4. Build networks. Not just social networks, although Twitter has been a terrific way for me to connect with other higher ed folks across the globe. And by connecting to others in higher ed via Twitter — like the aforementioned Tim Nekritz (@TimNekritz) and Michael Stoner (@mstonerblog), you’ll learn a lot. Plus, it’s great fun when you make a connection with Twitter pals in real life. You feel like you already know them. But don’t ignore flesh-and-blood contacts. Build networks on your campus, too — with co-workers, faculty and staff, alumni. And most importantly, with students.

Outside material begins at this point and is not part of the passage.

Calculated properties

* zinc-blende InP (F-43m), S on P's site, charge +1: PBEsol diagonal element of the isotropic on-site force-constant matrix of S 6.4 eV/Å²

5. Share. Your talents. Your expertise. Your time. Give back. Get involved with the higher ed world’s professional organizations, such as CASE, UCDA or HighEdWeb, and volunteer to help with conference planning, logistics, registration, etc. You’ll get to meet some great people and you’ll find it all very rewarding.
Those are my five top pieces of advice. I’ll probably think of some other things after I post this. In the meantime, maybe some readers will share their advice in the comments.